Big Aspirations, Smaller Results

How much have Texan oilmen shaped America?
Reporter Brian Burrough follows his last corporate epic, Barbarians at the Gate, with a new book, The Big Rich, replacing skyscrapers and three piece suits with oil wells and Stetson hats. It is a sprawling story set across several continents, chronicling gumption, love, betrayal, politics, family squabbles, and Muammar al-Gaddafi. But if the  business acumen of the Texas oilmen Burrough scrutinizes is striking, so is their lack of political finesse.  Burrough makes much of their outsized business success, but it remains remarkable how little the Western tycoons were able to alter the Washington landscape. It may be that moderate Texas Republicans and the entrenched Washington establishment exploited the Big Rich’s vast fortunes; their legacy remains one of business rather than political domination.
“Tomorrow’s Another Day”
Burrough describes many Texas oilmen, but ultimately focuses his lens on Hugh Roy Cullen, Clint Murchison, Sid Richardson, and H.L. Hunt, whom he calls the “Big Four.” Though more or less unrelated, “A good ol’ boy, a scold, a genius, and a bigamist” made billions from similar titanic visions and oft-forgotten Northern investors.
These four, nevertheless, personified the limitless ambition that is still at the heart of America’s venerable capitalist spirit. Despite repeated failure, they fought for their dream, certain that hundreds of millions of barrels of black gold lay hidden in the earth. In their minds, success was always around the corner — which it eventually was. As a soiled, tired, and poor Cullen tells his wife after another day of futile drilling, “Tomorrow’s another day.”
What can money buy?
And their money, like practically all money, finally found itself on Capitol Hill, where it sought to midwife what Burrough terms “ultraconservatism.” Indeed, some of the Big Four were Sen. Joseph McCarthy’s strongest supporters. And though moderates like Dwight D. Eisenhower and even progressives such as LBJ and FDR came hat in hand to Texas donors, the two sides existed in angry tension. Even as Eisenhower used this Southern base for fundraising, he privately considered its members to be “stupid,” reactionary hicks. Still, these purported hicks produced big names and keen minds that came to dominate the modern Republican Party. James Baker’s grandfather shows up, as does Bush the Elder.

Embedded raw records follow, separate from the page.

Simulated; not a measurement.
{"formula": "Co4Ni7Pt", "space_group": "P-1", "property": "plasma frequency and Fermi velocity", "method": {"name": "r²SCAN", "program": "The DFT code and BoltzTraP2 26.3.1", "known_error": "In our tests on 28 metals, its plasma frequencies missed the measured ones by 13% in the median and were mostly too high, most of all in the magnets Fe and FeSn, at 1.7 and 2.6 times the measured."}, "notes": ["BoltzTraP2 interpolated the bands from 6752 irreducible k-points. The sums over the Fermi surface are at 300 K, without spin–orbit coupling. The plasma frequency is Drude's, unscreened. All electrons are taken to have one mean free path λ, which isn't calculated. Correlations that make electrons heavier are left out.", "These are the figures of the magnetic order that is given, and can change much with that order.", "The remaining notes are on the crystal's structure and ground state.", "r²SCAN puts the magnetic metals Cr, Fe and Co too low in energy beside many of their compounds, so one that has been made can seem unstable, most of all where that element is among its competing phases.", "r²SCAN can give a metal moments that are too large, or that the real one lacks, and can choose the wrong order."], "values": {"plasma_frequency_eV": 5.6, "rms_fermi_velocity_1e5_m_per_s": 4.0, "resistivity_times_mean_free_path_1e-16_ohm_m2": 8.61, "lowest_plasma_frequency_eV": 5.41, "highest_plasma_frequency_eV": 5.85, "resistivity_times_mean_free_path_along_best_axis_1e-16_ohm_m2": 7.43, "resistivity_times_mean_free_path_along_worst_axis_1e-16_ohm_m2": 10.1, "spin_polarisation_of_current_percent": 59}, "structure": {"cell": {"a": 4.284, "b": 5.062, "c": 6.554, "alpha": 78.9, "beta": 72.56, "gamma": 89.89}, "sites": [["Co", "2i", 0.0028, 0.6683, 0.3423], ["Co", "2i", 0.5002, 0.0841, 0.6624], ["Ni", "1a", 0, 0, 0], ["Ni", "2i", 0.0003, 0.8396, 0.6622], ["Ni", "2i", 0.4963, 0.4145, 0.3391], ["Ni", "2i", 0.4982, 0.76, 1], ["Pt", "1c", 0, 0.5, 0]], "relaxed_in": "r²SCAN", "starting_structure": "a calculated one from the Alexandria database"}, "ground_state": {"method": "r²SCAN", "program": "dft", "energy_above_hull_meV_per_atom": 23, "magnetic_order": "ferromagnetic"}, "notes_on_the_results": {"notes": ["The plasma frequency is 5.85 eV at 4° from b, 5.52 at 23° from a and 5.41 at 15° from [10−1], with a root mean square of 5.60.", "The resistivity times λ is 7.43 × 10⁻¹⁶ Ω m² at 13° from b, 8.72 at 6° from a and 10.1 at 12° from the normal to the ab plane, with a harmonic mean of 8.61.", "The mean plasma frequency is 4.99 eV for the majority spin and 2.54 eV for the minority spin, which add in squares. In these sums the two spins have 0.14 and 0.69 states per eV and atom, with root-mean-square velocities of 8.61 and 2.00 × 10⁵ m/s. With one relaxation time, the current's spin polarisation is 59%, in favour of the majority spin."]}, "run_times": {"this_property": ["r²SCAN single point with band energies, 36 runs (12 atoms, 700 k-points, spin-polarised): from 49 s (bands at 321 k-points) to 1.8 min (bands at 298 k-points) on 16 vCPUs (AMD EPYC), summing to 42 min.", "BoltzTraP2, band interpolation and Boltzmann transport, 3 runs (12 atoms): from 24 s (21 bands, 298 irreducible k-points) to 57 s (22 bands, 2,342 irreducible k-points) on 4 vCPUs (AMD EPYC), summing to 1.9 min.", "BoltzTraP2, band interpolation and Boltzmann transport (12 atoms, 22 bands, 6,752 irreducible k-points): 2.4 min on 32 vCPUs (AMD EPYC).", "Together these used 13 vCPU-hours."]}}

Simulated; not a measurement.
{"formula": "Tl2CeS2Br2", "space_group": "I4/mmm", "property": "band gap", "method": {"name": "HSE06, without phonons or spin–orbit coupling, but for the values that name the coupling", "program": "dft", "known_error": "In our three tests on gaps that end in an empty f level, HSE06 without spin–orbit coupling lay 0 to 1.1 eV above the measured optical gap."}, "notes": ["The change that spin–orbit coupling makes to the gap is from HSE06 made self-consistent with it.", "In our tests on five halides of Tl or Pb, HSE06's gap with the coupling was 0.4 to 1.0 eV narrower than the measured one.", "Coordinates of k are in the reciprocal axes of the conventional cell.", "The remaining notes are on the crystal's structure and ground state.", "r²SCAN leaves the 4f electron of trivalent Ce at the Fermi level, which can make an insulator a metal. A partly filled 4f shell has several states in r²SCAN, and a calculation can end in one that is up to 0.1 eV per atom above the lowest."], "caution": "The crystal's structure or ground state is in some doubt; see the notes after the results.", "values": {"band_gap_eV": 1.64, "gap_type": "direct", "valence_top_at": "zone-boundary point k = (0.5, 0.5, 0)", "conduction_bottom_at": "zone-boundary point k = (0.5, 0.5, 0)", "least_direct_gap_eV": 1.64, "band_gap_with_spin_orbit_eV": 1.47, "least_direct_gap_with_spin_orbit_eV": 1.47}, "structure": {"cell": {"a": 5.292, "c": 16.461}, "sites": [["Tl", "4e", 0, 0, 0.3758], ["Ce", "2a", 0, 0, 0], ["S", "4c", 0, 0.5, 0], ["Br", "4e", 0, 0, 0.1728]], "relaxed_in": "r²SCAN+rVV10", "starting_structure": "a calculated one from the Alexandria database"}, "ground_state": {"method": "r²SCAN+rVV10", "program": "dft", "energy_above_hull_meV_per_atom": 122, "band_gap_eV": 0.93, "band_gap_with_spin_orbit_eV": 0.82, "magnetic_order": "none"}, "notes_on_the_results": {"notes": ["The valence bands are as high at the zone-boundary point k = (0.5, 0.5, 0.5), to within 0.01 eV.", "The remaining notes are on the crystal's structure and ground state.", "Its Ce comes out tetravalent, with no moment, which is doubtful in a compound without N, O, F or Cl: in our tests Ce was trivalent in all 30 such compounds that had a gap and a measured structure, though most of their formulas ask for that. So the real crystal, if it exists, may have moments on Ce, and then a narrower gap or none, whatever the method's usual error."]}, "run_times": {"this_property": ["HSE06 single point with band energies, 2 runs (7 atoms): 29 s (25 k-points, bands at 2 k-points) and 39 s (75 k-points, bands at 4 k-points) on 16 vCPUs.", "HSE06+SOC single point with band energies (7 atoms, 25 k-points, bands at 2 k-points): 94 s on 16 vCPUs (Intel Xeon).", "Together these used 43 vCPU-minutes."]}}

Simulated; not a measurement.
{"formula": "Ba2Sc2Si2O", "space_group": "I4/mmm", "property": "Bader charges", "method": {"name": "r²SCAN+rVV10, with Bader's analysis of the density", "program": "our DFT code", "known_error": "In our tests on over 100 crystals, our DFT code's and VASP's mean charges of an element differed by 0.01 e in the median, and by about 0.3 e at most, in perchlorates, where our DFT code's match a calculation with all the electrons."}, "notes": ["A Bader charge is not an oxidation state: in a salt it's usually smaller, and in an alloy it also counts how the atoms share the space.", "Our own script averages the atoms' charges, and gives any maximum of the density on a bond between two like atoms of a non-metal or metalloid to those atoms.", "Electrons between the atoms, as in an electride, count as an atom's unless the density has a maximum there."], "caution": "The crystal's structure or ground state is in some doubt; see the notes after the results.", "structure": {"cell": {"a": 4.429, "c": 17.324}, "sites": [["Ba", "4e", 0, 0, 0.1696], ["Sc", "4c", 0, 0.5, 0], ["Si", "4e", 0, 0, 0.3925], ["O", "2a", 0, 0, 0]], "relaxed_in": "r²SCAN+rVV10", "starting_structure": "a guess, made by putting other elements into another crystal's structure, and relaxing or resizing it with learned potentials"}, "values": {"mean_charges_e": {"Ba": 1.16, "Sc": 1.63, "Si": -2.05, "O": -1.48}, "mean_basin_volumes_Å3": {"Ba": 29.9, "Sc": 11.2, "Si": 37.0, "O": 13.6}}, "ground_state": {"method": "r²SCAN+rVV10", "program": "our DFT code", "energy_above_hull_meV_per_atom": 0, "magnetic_order": "none"}, "notes_on_the_results": {"notes": ["The remaining notes are on the crystal's structure and ground state.", "The ground state's bands, in r²SCAN+rVV10, touch or overlap only slightly, and that functional can close a real gap."]}, "run_times": {"this_property": ["Our DFT code, r²SCAN+rVV10 single point with Bader charges (7 atoms, 512 k-points): 20 s on 4 vCPUs (AMD EPYC)."]}}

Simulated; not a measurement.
{"formula": "AgCdGaTe3", "space_group": "Cm", "property": "infrared spectrum", "method": {"name": "r²SCAN+rVV10, from the harmonic vibrations at Γ and the Born charges, with the response to a field in r²SCAN", "program": "dft", "known_error": "In our tests of r²SCAN on 200 measured infrared and Raman lines of 41 crystals, half of the frequencies were within 1.6% and nine in ten within 7%, soft ones worst, but no intensity was compared with a measurement."}, "notes": ["By symmetry, the optical modes are 10A′ + 5A″, seen in both Raman and infrared spectra.", "Only a few kinds of bond are examined in naming a mode's motion, so it may also stretch others.", "The lines are at their harmonic, transverse frequencies. Stability away from Γ wasn't calculated. Intensities are areas, averaged over directions and for a mole of the formula as it's written. A relative one has the largest as 100. Brackets give the direction of the field that is absorbed. Only the main shares of the kinetic energy are given.", "The remaining notes are on the crystal's structure and ground state.", "The ground state's two gaps alone don't show whether spin–orbit coupling has inverted the bands.", "r²SCAN+rVV10 puts Cu's and Ag's filled d levels too high, so such a compound's gap is typically 0.6 to 1.1 eV too narrow, and can close.", "With spin–orbit coupling a gap in r²SCAN+rVV10 is usually too narrow, unless the bands are inverted, so it needn't be nearer the real one than the gap without."], "caution": "Some of these results are doubtful; see the notes after them.", "values": {"infrared_active_lines": 15, "strongest_line_cm-1": null}, "structure": {"cell": {"a": 14.825, "b": 4.427, "c": 6.43, "beta": 115.76}, "sites": [["Ag", "2a", 0, 0, 0], ["Cd", "2a", 0.3273, 0, 0.3238], ["Ga", "2a", 0.6592, 0, 0.6402], ["Te", "2a", 0.1593, 0, 0.8831], ["Te", "2a", 0.5006, 0, 0.2534], ["Te", "2a", 0.8247, 0, 0.59]], "relaxed_in": "r²SCAN+rVV10", "starting_structure": "a calculated one, made by putting other elements into a structure from the Materials Project or the Crystallography Open Database and relaxing it with the learned potential PET-OMat"}, "ground_state": {"method": "r²SCAN+rVV10", "program": "dft", "energy_above_hull_meV_per_atom": 22, "magnetic_order": "none"}, "notes_on_the_results": {"notes": ["In r²SCAN+rVV10 the least direct gap is only 0.30 eV, just under our limit of 0.3 eV, below which the response to a field may not be converged. So the spectrum's numbers are only as calculated, and none but the number of lines counts as a value.", "The Born charges, as means over directions and each element's atoms, are 1.12 for Ag, 2.26 for Cd, 2.59 for Ga and −1.99 for Te. A line's dipole needn't follow from the mean Born charges, since their principal values run from 2.14 to 3.09 for Ga and from −3.06 to −1.23 for Te.", "The highest longitudinal wave lies at 230 cm⁻¹.", "Spin–orbit coupling may invert the bands, and these values, which leave it out, could then be far off."]}, "run_times": {"this_property": ["r²SCAN+rVV10 finite-difference Γ-point phonons with their ground state (6 atoms, 192 k-points): 5.5 min on 4 vCPUs (Intel Xeon 6975P-C).", "r²SCAN DFPT permittivity and Born charges with their ground state (6 atoms, 192 k-points, further k-points of its own for the field's response): 4.8 min on 4 vCPUs (Intel Xeon 6975P-C).", "Together these used 41 vCPU-minutes."]}}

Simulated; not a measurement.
{"formula": "C8H10FN3O5", "space_group": "P2_1", "property": "band gap under pressure", "method": {"name": "r²SCAN+rVV10, from cells of slightly less and more volume with the shape and atoms relaxed, at 0 K", "program": "dft", "known_error": "In our tests of r²SCAN on nine mostly stiff crystals without moments, the gap's dE/d ln V was on average 1.0 eV from the measured one and its dE/dP 7 meV per GPa, though a soft crystal's error per GPa can be many times that."}, "notes": ["Its molecules, chains or layers are only weakly bound to one another, so the modulus, and any slope per GPa, is rough.", "The remaining notes are on the crystal's structure and ground state.", "In a crystal of molecules, the gap in r²SCAN+rVV10 was typically 35 to 45% narrower than by G₀W₀ in our tests."], "caution": "Some of these results are doubtful; see the notes after them.", "structure": {"cell": {"a": 4.734, "b": 10.743, "c": 9.391, "beta": 98.61}, "sites": [["C", "2a", 0.1122, 0, 0.366], ["C", "2a", 0.1643, 0.028, 0.8904], ["C", "2a", 0.1967, 0.0948, 0.2604], ["C", "2a", 0.2517, 0.402, 0.2016], ["C", "2a", 0.253, 0.3647, 0.0524], ["C", "2a", 0.243, 0.772, 0.3858], ["C", "2a", 0.3382, 0.0184, 0.1527], ["C", "2a", 0.3478, 0.9024, 0.3667], ["H", "2a", 0.0075, 0.5065, 0.323], ["H", "2a", 0.0949, 0.4599, 0.6777], ["H", "2a", 0.0564, 0.7538, 0.3042], ["H", "2a", 0.179, 0.7641, 0.4923], ["H", "2a", 0.2624, 0.1002, 0.5341], ["H", "2a", 0.3503, 0.1617, 0.3152], ["H", "2a", 0.4139, 0.3001, 0.0266], ["H", "2a", 0.4996, 0.175, 0.7206], ["H", "2a", 0.5086, 0.0687, 0.1117], ["H", "2a", 0.4726, 0.424, 0.5493], ["O", "2a", 0.0888, 0.0511, 0.5019], ["O", "2a", 0.3517, 0.1028, 0.8725], ["O", "2a", 0.4255, 0.3667, 0.3028], ["O", "2a", 0.4462, 0.9118, 0.2277], ["O", "2a", 0.4578, 0.681, 0.3773], ["N", "2a", 0.0304, 0.4817, 0.2191], ["N", "2a", 0.0685, 0.403, 0.9472], ["N", "2a", 0.1351, 0.9826, 0.0256], ["F", "2a", 0.0353, 0.6632, 0.8074]], "relaxed_in": "r²SCAN+rVV10", "starting_structure": "a measured one from the Crystallography Open Database"}, "values": {"gap_slope_with_pressure_meV_per_GPa": -40.3, "gap_slope_with_log_volume_eV": 0.66, "least_direct_gap_slope_with_log_volume_eV": 0.72, "hydrostatic_bulk_modulus_GPa": 16.4}, "ground_state": {"method": "r²SCAN+rVV10", "program": "dft", "energy_above_hull_meV_per_atom": 286, "band_gap_eV": 3.34, "magnetic_order": "none"}, "notes_on_the_results": {"notes": ["With 2% less and more volume (steps of 0.02 in ln V), and the shape and atoms relaxed, the pressure changes by +0.36 and −0.30 GPa, which is a bulk modulus of 16.4 GPa. Each 1% of volume changes a by 0.62%, b by 0.30% and c by 0.06%, and the angles too.", "The r²SCAN+rVV10 gap changes by −14 meV when squeezed and by +13 meV when stretched, so dE/d ln V is 0.66 eV and dE/dP is −40.3 meV per GPa.", "The least direct gap changes by −15 meV when squeezed and by +14 meV when stretched, so its dE/d ln V is 0.72 eV and its dE/dP is −43.7 meV per GPa.", "A slope of under 1 eV in the volume is within the method's error, so even its sign is unsure.", "The remaining notes are on the crystal's structure and ground state.", "Its volume ends 7% smaller than in the measured structure from which it began. The calculation leaves out thermal and zero-point expansion."]}, "run_times": {"this_property": ["r²SCAN+rVV10 relaxation in a fixed cell, 7 runs (54 atoms, 84 k-points): from 31 s (1 step) to 3.0 min (8 steps) on 16 vCPUs (Intel Xeon), summing to 12 min.", "r²SCAN+rVV10 single point with band energies, 3 runs (54 atoms, 24 k-points): from 26 s (bands at 28 k-points) to 48 s (bands at 69 k-points) on 16 vCPUs (Intel Xeon), summing to 1.9 min.", "Together these used 3.7 vCPU-hours."]}}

But they were not really emblematic of Texas oil tycoons, content to promote center-right agendas, while paying lip service to their funders.
And just as the Big Rich’s money couldn’t help them totally buy the Senate or the House, it couldn’t help them buy worldliness either, no matter how frequently they jetted about to conduct international energy deals. Recent history, such as the continuing problem of the U.S. trade deficit with China coupled with persistent, unwelcome, and extensive corporate and political espionage by Beijing, still confirms that a healthy skepticism of foreign economic partners should be encouraged, and the Four faced nearly as much trickery abroad. But, professional prudence and chauvinism are two different things, and the Big Rich rarely hit the mark, to no credit to their legacy, and sometimes their economic success.

Family Legacy

In the end, how did they fare? The moguls’ children kept the family business alive, but not with its old success. With the exception of Richardson’s wily nephew, Sid Richardson, the Big Four’s offspring proved inept at managing the empires or at negotiating with hostile players, such as Gaddafi of Libya. Other scions sank money in misguided side business such as Hunt’s food company. But they did survive, with recent conquests such as Hunt Oil’s 2003 acquisition of major contracts from the Bush administration to drill in Northern Iraq.
In retrospect, the Big Four were as dogged as they were brilliant, though this sometimes allowed for foolish ventures. That the Big Four didn’t know when to quit was both a liability and an asset. In the grand scheme of things it was probably the latter, but their dogged simplicity proved completely out of place in politics and robbed them of their impact. There can be no doubt that the Big Rich deserve their place in American history, but the limit of their success is evident, especially beside icons such as Andrew Carnegie and Nelson Rockefeller; in the end, money might just not buy what it used to.